I am not speaking into any particular issue or to anyone person particularly but myself and anyone who can relate to this. When I first began hearing the voice of God and feeling his presence, I would tremble when he’d speak. The awe of intimacy would take my breath away and cause me to listen attentively. I would listen, ponder, meditate and tremble at his word. The same is true with my husband. In our first years together when he spoke the entire world stopped and my greatest pleasure was his voice and listening to what he had to say. I loved to look into his eyes and to watch his every move.

As the decades married to my husband have gone by, I often find myself assuming that I know his every move, his looks and what they mean and that the first three words of almost any sentence can lead me to a quick conclusion so I can stop attentively listening. This familiarity can make me careless or even inconsiderate because it lacks honor, intimacy and humility. His look may not have meant what I assumed at all and if I don’t take time to ask and listen then I will “hear what I hear” through familiar assumption. If I finish the second half of his sentence in my mind and stop listening then I risk the wrong conclusion and may interpret something he has said wrongly. This is a risk and reality in any long time relationship. Familiarity can be a thief of intimacy.

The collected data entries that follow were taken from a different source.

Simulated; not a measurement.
{"formula": "RbHo2Cu3S5", "space_group": "Cmcm", "property": "electronic permittivity and Born charges", "method": {"name": "HSE06 perturbation theory, with the ions held, on the structure from r²SCAN", "program": "our DFT code", "known_error": "In our tests of HSE06 on 19 crystals without moments, the electronic permittivity was typically 2% from the measured one, and at worst 35% too low, but no tested crystal had 4f in the core."}, "notes": ["The structure's stability wasn't tested in HSE06.", "The remaining notes are on the crystal's structure and ground state.", "Ho is calculated as trivalent, with its 4f electrons held in the core, so their moment and levels are left out. Its PAW file is pslibrary's, regenerated with an added f projector that was set by agreement with VASP.", "r²SCAN puts Cu's and Ag's filled d levels too high, so such a compound's gap is typically 0.6 to 1.1 eV too narrow, and can close."], "caution": "Some of these results are doubtful; see the notes after them.", "structure": {"cell": {"a": 3.922, "b": 13.843, "c": 16.447}, "sites": [["Rb", "4c", 0, 0.0653, 0.25], ["Ho", "8f", 0, 0.1928, 0.5932], ["Cu", "4c", 0, 0.3459, 0.25], ["Cu", "8f", 0, 0.4174, 0.5368], ["S", "4c", 0, 0.7624, 0.25], ["S", "8f", 0, 0.167, 0.0688], ["S", "8f", 0, 0.4382, 0.1136]], "relaxed_in": "r²SCAN", "starting_structure": "a measured one from the Crystallography Open Database"}, "values": {"electronic_permittivity": null, "refractive_index": null, "principal_refractive_indices": null, "birefringence": null, "reflectance_below_the_gap": null, "electronic_polarisability_Å3_per_formula_unit": null, "electronic_permittivity_tensor": null, "born_charges_e": null}, "ground_state": {"method": "r²SCAN", "program": "our DFT code", "energy_above_hull_meV_per_atom": 0, "magnetic_order_without_4f_moments": "none"}, "notes_on_the_results": {"notes": ["The numbers that follow are only as calculated, and are too unsure to count as results. The response to a field didn't converge with the k-points of our usual mesh, and a run on a finer one gave no result.", "Electronic permittivity ε∞, with the ions held: 6.02 along a, 5.68 along b and 6.23 along c, with a mean of 5.98. Well below the gap and above the vibrations, the mean gives a refractive index of 2.445, and the birefringence is 0.114.", "Born charges in e, as means over directions, with their range over an element's sites: Rb +1.39, Ho +3.83, Cu +0.74 to +0.78, S −2.29 to −2.25."]}, "run_times": {"this_property": ["Our DFT code, HSE06 single point (22 atoms, 12 k-points): 1.8 min on 16 vCPUs (AMD EPYC).", "Our DFT code, HSE06 DFPT permittivity and Born charges with their ground state (22 atoms, 12 k-points): 19 min on 32 vCPUs (AMD EPYC).", "Our DFT code, r²SCAN DFPT permittivity and Born charges with their ground state, 2 runs (22 atoms): 2.0 min (12 k-points) and 11 min (48 k-points, 384-point k-mesh for the field's response in a reduced basis) on 16 vCPUs (AMD EPYC).", "Our DFT code, HSE06 DFPT permittivity and Born charges with their ground state, unfinished (22 atoms, 40 k-points): 10 h on 32 vCPUs (AMD EPYC).", "Together these used 334 vCPU-hours."]}}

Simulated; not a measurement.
{"formula": "BaGeSi3O9", "space_group": "P-6c2", "property": "surface energy and band edges", "of": {"face": "(0 0 0 1)", "termination": "half a plane of BaGe, with 3 O at 1.05 Å beneath it as cut"}, "method": {"name": "r²SCAN on a slab", "program": "dft"}, "notes": ["The cut leaves half of one plane on each side, and a face that ends in a whole plane can have very different values.", "The slab is bare and stoichiometric. A learned potential (PET-OMat) chose its cut and starting positions, from which r²SCAN relaxed it.", "The remaining notes are on the crystal's structure and ground state.", "The gap in r²SCAN is typically 20 to 30% too narrow, by our tests."], "caution": "Some of these results are doubtful; see the notes after them.", "values": {"surface_energy_J_per_m2": null, "ionisation_energy_eV": null, "electron_affinity_eV": null}, "structure": {"cell": {"a": 6.599, "c": 9.572}, "sites": [["Ba", "2a", 0, 0, 0], ["Ge", "2c", "1/3", "2/3", 0], ["Si", "6k", 0.4529, 0.039, 0.25], ["O", "6k", 0.4075, 0.2635, 0.25], ["O", "12l", 0.1013, 0.4281, 0.1097]], "relaxed_in": "r²SCAN", "starting_structure": "a calculated one from the Materials Cloud three-dimensional crystals database, as copied in the data set Massive Atomic Diversity", "slab": {"atoms": 112, "thickness_A": 19.1, "surface_cell": {"a": 6.6, "b": 11.43, "gamma": 90.0}}}, "ground_state": {"method": "r²SCAN", "program": "dft", "energy_above_hull_meV_per_atom": 0, "magnetic_order": "none"}, "notes_on_the_results": {"notes": ["More than 3.5 Å below the face, neighbouring atoms move 0.5 Å against each other as the slab relaxes, so it may no longer be a piece of this crystal. So its figures are unreliable, and none is given as a value.", "The cut breaks 8.0 Ba–O (2.76 Å) and 8.0 Ge–O (1.87 Å) bonds per nm², besides 8.0 Ba–O (3.36 Å) contacts, for the two new faces together."], "on_the_method": {"known_error": "None applies, since it gives no value."}}, "run_times": {"this_property": ["The learned potential PET-OMat, first guess at the structure, which DFT may not use (28 atoms): 11 s on 4 vCPUs (AMD EPYC).", "The learned potential PET-OMat, screening and relaxations of candidate slabs, 8 runs: from 13 s (at most 128 atoms) to 11 min (at most 200 atoms, 4 faces) on 16 vCPUs, summing to 50 min.", "r²SCAN single point, 18 runs: from 16 s (28 atoms, 44 k-points) to 20 min (224 atoms, 20 k-points, cell with vacuum) on 16 vCPUs (AMD EPYC), summing to 68 min.", "r²SCAN single point, 4 runs: from 25 s (28 atoms, 56 k-points) to 58 s (56 atoms, 24 k-points) on 4 vCPUs, summing to 2.5 min.", "r²SCAN relaxation in a fixed cell, 3 runs (cell with vacuum): from 94 s (112 atoms, 4 k-points, 9 steps) to 3.7 min (112 atoms, 6 k-points, 14 steps) on 16 vCPUs (AMD EPYC), summing to 8.8 min.", "r²SCAN single point with band energies (168 atoms, 6 k-points, bands at 12 k-points, cell with vacuum): 5.0 min on 16 vCPUs (AMD EPYC).", "r²SCAN single point with band energies, 2 runs (28 atoms, bands at 1 k-point): 17 s (18 k-points) and 21 s (48 k-points) on 4 vCPUs (AMD EPYC).", "HSE06 single point with band energies (28 atoms, 18 k-points, bands at 1 k-point): 31 s on 16 vCPUs (AMD EPYC).", "HSE06 single point (112 atoms, 4 k-points, cell with vacuum): 1.8 h on 32 vCPUs (AMD EPYC).", "Together these used 92 vCPU-hours.", "These runs were for 6 cuts of its faces together."]}}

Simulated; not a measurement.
{"formula": "MgFeCr4O8", "space_group": "Cm", "property": "a calculation that gave no result", "of": {"calculation": "magnetocrystalline anisotropy", "settings": {"functional": "r2SCAN", "self-consistent": false}}, "method": {"name": "magnetocrystalline anisotropy, for the crystal as relaxed in r²SCAN+U (U = 2.5 eV on Fe and 1 eV on Cr)", "program": "dft"}, "notes": ["The remaining notes are on the crystal's structure and ground state.", "In our tests on oxides, the gap in r²SCAN with a U missed measured ones by 0.5 eV on average, and was about as often too wide as too narrow.", "r²SCAN+U can choose the wrong magnetic order, or give one to a crystal that really has none.", "With a U, an order of the d orbitals can distort a crystal far more than it really does."], "caution": "The crystal's structure or ground state is in some doubt; see the notes after the results.", "structure": {"cell": {"a": 10.237, "b": 5.92, "c": 5.873, "beta": 124.46}, "sites": [["Mg", "2a", 0, 0, 0], ["Fe", "2a", 0.2491, 0, 0.7506], ["Cr", "2a", 0.6253, 0, 0.3752], ["Cr", "2a", 0.6247, 0, 0.8755], ["Cr", "4b", 0.3741, 0.2502, 0.3749], ["O", "2a", 0.3888, 0, 0.1626], ["O", "2a", 0.3892, 0, 0.616], ["O", "2a", 0.8613, 0, 0.1341], ["O", "2a", 0.8624, 0, 0.5922], ["O", "4b", 0.1098, 0.2729, 0.611], ["O", "4b", 0.137, 0.2706, 0.1373]], "relaxed_in": "r²SCAN+U (U = 2.5 eV on Fe and 1 eV on Cr)", "starting_structure": "a calculated one from the Materials Project"}, "ground_state": {"method": "r²SCAN+U", "program": "dft", "energy_above_hull_meV_per_atom": 2, "magnetic_order": "ferrimagnetic", "kind_of_order_is_decided_in_this_method": false}, "notes_on_the_results": {"notes": ["The anisotropy is not settled, since the spins' response to spin–orbit coupling comes out unstable. An unstable response may be the method's fault, or the calculated collinear order may be no minimum.", "The remaining notes are on the crystal's structure and ground state.", "The crystal's structure is within 0.1 Å of space group F-43m.", "The crystal's relaxation began in space group F-43m with 14 atoms in the primitive cell, and didn't keep that symmetry.", "The magnetic order is undecided, since the lowest states are too close to rank with confidence.", "The gap depends on the order: in r²SCAN+U and on the same k-points, another state, with opposed spins and no net moment, has a gap that is 0.25 eV wider.", "The magnetic order is in doubt, since the runs that ranked the orders may have filled the orbitals differently."]}, "run_times": {"this_calculation": ["r²SCAN single point with force-theorem magnetic anisotropy, stopped by an error, 3 runs (14 atoms, 4×4×4 k-mesh, spin-polarised): 33 to 62 s each on 16 vCPUs (AMD EPYC), summing to 2.2 min."]}}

From the very first day of 2021 I felt the fear of the Lord come to break me out of familiarity that has at times forgotten the depth of intimacy. It has been a time of being emptied of me to find him in a new way. When I want to find something to fill that emptied place (because this season is unfamiliar and uncomfortable) I feel a deep caution to remain emptied so that the fullness of Christ can have full reign. I don’t think I’m doing it very well but even my lack leads me again to a greater emptying.

God is not trying to hurt me but he is preparing me (and you) for the days ahead because my familiarity and half-hearted hearing will not serve me well in the days to come. I must have a renewed intimacy that empties me of me to make room for the fullness of Him. I must learn to listen to God’s voice, while looking into his face and trembling at his beauty, majesty, power and wisdom.

It feels like a reset or personal reformation that breaks me out of the familiar and takes me to a place of “awe.” This is not anything that I can do in myself but it is requiring me to get still, silent and completely dependent on his grace to awaken me from the fog of familiarity. Surrender has taken on an entirely new meaning. Waiting and listening is required, resting and yielding is necessary.

The only work for me is “willingness and waiting” so that I do not run back to the familiar. At times I want to comfort myself with what I knew before and how I functioned before because it became easy.

We are approaching Purim (February 25th & 26th), which is the celebration of the salvation of the Jewish people as told in the Book of Esther, I have been thinking about how Esther had to leave everything familiar to be prepared to be queen but also to risk her life to save her people. She had to trust Mordecai’s counsel and the steps of the Lord fully. This was not a time to assume or act hastily.

We are in a similar time and we are being prepared— emptied of all that is familiar and prepared to walk as the King’s bride and to risk everything to find favor in his sight. We need to know when to act and when to wait, when to conceal and when to reveal. Carelessness and assumption can be costly if we do not learn the fear of the Lord.

It’s time to leave the familiar and allow the deep places to be forged in our lives. It’s time to be emptied in order to see the fullness of God revealed in his bride.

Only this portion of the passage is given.